The blueprint also suggests the EU could impose upper limits on budgets and debt levels of nations that use the euro.
Investors “are still cautious about entering the weekend filled with risk-off positions in case positive news comes out” from the EU summit, said Satoshi Okagawa, a senior global- markets analyst at Sumitomo Mitsui Banking Corp. in Singapore. “The dollar is weak.”
German Chancellor Angela Merkel said on June 25 that euro bonds, euro bills and European deposit insurance with joint liability are “economically wrong and counterproductive.”
“The market expects very little from the summit. Merkel put a dampener” on talks of any shared debt responsibility, said Jesper Bargmann, regional head of spot trading for major currencies in Singapore at Royal Bank of Scotland Group Plc. “Whatever the outcome, I think euro is a sell.”
Italy’s Auctions
Italy is scheduled to sell 2.5 billion euros ($3.1 billion) of five-year notes and 3 billion euros of 10-year debt today. The 185-day bills sold yesterday got a rate of 2.957 percent, while the zero-coupon, two-year notes offered on June 26 yielded 4.712 percent. Both were the highest this year.

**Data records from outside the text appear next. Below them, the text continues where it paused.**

According to PBE0-D3(BJ)//ωB97X-D3(BJ), the gas-phase ligand exchange Pt(CH3)2(cod) + Si2H6 → PtH(CH3)(cod) + CH3SiH2SiH3 (cod: 1,5-cyclooctadiene) (remark: not checked against measurements) has a Δ$_{r}$H(298 K) of -35.9 kJ mol⁻¹.
According to RPBE//rev-vdW-DF2, the reaction SiF(CH3)3* → Si(CH3)3* + F* on Ru(0001) (remark: a lower path, on which other bonds change too, may exist; only an estimate, as no saddle converged; the reactant is unbound in this method, so this means little) has a transition-state energy relative to the adsorbed reactant of 1.75 eV.
According to vdW-DF2, butanal adsorbed on TiN(111), with a full layer of NH in the places of the next N (intact molecule, surface coverage 1.08 nm^-2) (remark: not checked against measurements; an idealized termination) has an adsorption energy E$_{ads}$ (negative = exothermic) of -0.46 eV.
According to r²SCAN-D4//ωB97X-D3(BJ), the gas-phase dissociative ionization e⁻ + Hf(OiPr)3 → Hf(OiPr)2⁺ + OiPr + 2 e⁻ (remark: not checked against measurements) has a 0 K thermochemical threshold energy of 10.80 eV.
At the transition-state theory on rev-vdW-DF2//r²SCAN+rVV10 level, the reaction O-H* + Hf(NMe2)4 → O-Hf(NMe2)3* + HNMe2 (Hf(NMe2)4 = tetrakis(dimethylamido)hafnium) at a full inhibitor layer of trimethoxy(propyl)silane (bound by Si(nPr)(OMe)3 + H* → SiC5H13O2* + CH4O; 2.8 per nm²) on amorphous SiO$_{2}$ surface bearing 4.1 OH groups per nm² (1.45 nm² slab cell, gas phase at 10 Pa) (remark: not checked against measurements; from a constrained structure, not a true saddle; one patch of a glass that a learned potential made; the slab has a lower form; with estimated vibrations) shows an Arrhenius activation energy for reaction from the adsorbed state (250 °C) of 2.72 eV, a log10 of the surface reaction rate constant relative to the adsorbed state, k in s⁻¹, T = 250 °C of -16.3 and a log10 of the reaction probability at 250 °C of -30.4.
According to HSE06 on r²SCAN geometries, a Zn atom (neighbours O at 1.93, 1.94 and 2.06 Å; nearest metal Zn at 2.86 Å; 1.97 Å from the defect) at an O vacancy (charge +1; the missing O was bonded to 1 Ga and 2 Zn; nearest metals Ga at 1.8 Å, Zn at 2.0 Å, Zn at 2.2 Å, Zn at 3.0 Å and Ga at 3.6 Å) in low-density amorphous structure of InGaZnO$_{4}$ at 5.24 grams per cubic centimetre (remark: not checked against measurements; a learned potential made the glass; the isotropic part lacks core polarization; this form is never the stable one in HSE06) has an isotropic ⁶⁷Zn hyperfine coupling constant of 134 MHz, a ⁶⁷Zn hyperfine coupling A$_{xx}$ (smallest-magnitude principal value) of 126 MHz, a principal ⁶⁷Zn HFCC (middle in magnitude) of 129 MHz and a largest-magnitude principal value of the ⁶⁷Zn hyperfine tensor of 146 MHz.
According to r²SCAN on r²SCAN+rVV10 geometries, an O atom (bonded to C and Al, and to Rh of the surface) of intact adsorbed AlMe2(OiPr) on bare (111)-oriented rhodium surface (surface coverage 1.01 nm⁻²) (remark: partly dissociated, with a bond stretched by over 18%; at best metastable, as a reacted form is lower) has a ground-state partial charge on O from Bader analysis of -1.30 e, a final-state Bader charge of O, including the core-hole charge of -0.80 e and a Bader electron gain ΔN of the adsorbate in response to core ionization (overestimates the transferred charge) of 0.50.
According to r²SCAN+rVV10, a free-standing (101) film of 8 cation layers cut from polar orthorhombic (Pca21) ZrO2 (polar axis c, at +3% biaxial strain, bare) (remark: not checked against measurements; it may have no barrier to the lower form; only metastable) has an E$_{vac}$(P+ face) − E$_{vac}$(P− face) of -0.89 eV.
At the rev-vdW-DF2 level, the MoO$_{3}$ adsorbate on Mo(111) (remark: this method missed its lab check on binding energies) shows an adsorption Gibbs free energy ΔG$_{ads}$(T, p) at T = 200 °C and p = 10 Pa, harmonic approximation of -6.31 eV, an adsorption Gibbs free energy ΔG$_{ads}$(T, p) at T = 300 °C and p = 10 Pa, harmonic approximation of -6.02 eV and an adsorption Gibbs free energy ΔG$_{ads}$(T, p) at T = 400 °C and p = 10 Pa, harmonic approximation of -5.74 eV.
At the ωB97M-V//r²SCAN+rVV10 level, H2O adsorbed on a full inhibitor layer of butanethiol (bound by BuSH + OH* → C4H9S* + H2O; 3.3 per nm²) on amorphous HfO$_{2}$ surface bearing 6.7 OH groups per nm² (1.19 nm² of surface per supercell) (remark: r2SCAN+rVV10 missed its lab check on layers' densities and losses; one patch of a glass that a learned potential made) shows an energy change on adsorption of the intact molecule (negative if bound) of -0.69 eV.
According to transition-state theory on ωB97M-V//PBE0-D3(BJ), the gas-phase reaction SnMe3(NHtBu) → SnMe3(NH2) + Me2C=CH2 (remark: not checked against measurements) has a log10[k∞(200 °C)/s⁻¹] of -16.3, a log10[k∞(300 °C)/s⁻¹] of -11.1 and a log10[k∞(400 °C)/s⁻¹] of -7.5.
According to rev-vdW-DF2, the cyclo[C(CF$_{3}$)CHC(CF$_{3}$)OSiO] surface species on iridium (211) has a shortest C-Ir distance (adsorbate C, surface Ir) of 2.10 Å, a shortest Si-Ir distance (adsorbate Si, surface Ir) of 2.29 Å, a longest F–C bond in the adsorbed species of 1.36 Å, a maximum C-C bond length within the adsorbate of 1.53 Å, a C–O bond distance in the adsorbate of 1.39 Å and an O–Si bond distance in the adsorbate of 1.70 Å.
According to LC-ωPBE-D3(BJ)/SMD//B3LYP-D4, the Ge–H cleavage reaction of Ge(OH)$_{3}$-H with HF$_{2}$⁻ in water (associative pathway, 3 additional explicit waters, etchant concentration 1 mol/L) (remark: this method missed its lab check; the change with temperature is unreliable; ωB97M-V's barriers for Ge and SiGe are far above those from measured etch rates) has a log₁₀(k$_{TST}$/s⁻¹) per bond (80 °C, [etchant] = 1 M) of -6.7.
At the GGA-PBEsol level, a single ruthenium adatom on Cu(100) whose surface layer is a quarter Pd (remark: not checked against measurements; the added element's arrangement is assumed) shows an E$_{d}$ (hopping, easiest direction) of 0.984 eV and a surface exchange barrier of 0.636 eV.
According to r²SCAN on r²SCAN+rVV10 geometries, the reaction B-N + H2 → B-H + H-N of one molecule with one B-N bond in amorphous SiBCN (hydrogen content 8 at.%, cell composition Si$_{28}$B$_{24}$N$_{54}$C$_{8}$H$_{10}$) (mean value for 3 representative bonds) (remark: the same calculation in r2SCAN+rVV10 missed its lab check on reaction energies; the glass is a bond-switching model; this glass's gap and easiest reactions may be those of defects; at some sites the attacked bond doesn't fully break) has an energy of the product minus that of the free molecule plus the empty glass of 0.30 eV.
According to r²SCAN+rVV10, a wurtzite Al$_{0.67}$Sc$_{0.33}$N(0001) film sandwiched between N-terminated ZrN(111) electrodes under short-circuit conditions (film thickness 8 cation planes, less abundant cation ordered in zigzag chains, rock-salt-structured ZrN strained in-plane to match the film, atomically sharp interfaces, single-domain state) (remark: not checked against measurements) has a lower principal value of the electrode's lattice-mismatch strain when fitted to the film (positive if stretched) of 0.5 % and a maximum in-plane principal strain applied to the electrode to match the film (positive for tension) of 1.0 %.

The nation’s 10-year yields climbed to a five-month high of 6.34 percent on June 14, nearing the 7 percent level that spurred Greece, Ireland and Portugal to seek bailouts.
An index of executive and consumer sentiment in the euro area probably fell to 89.6 this month, the lowest since October 2009 and down from 90.6 in May, according to the median estimate of economists in a Bloomberg News survey. The European Commission will release the figure today.
“People are looking for further weakness in the euro,” said Alex Sinton, director for institutional foreign exchange in Auckland at Australia & New Zealand Banking Group Ltd. (ANZ) “Growth there is waning.”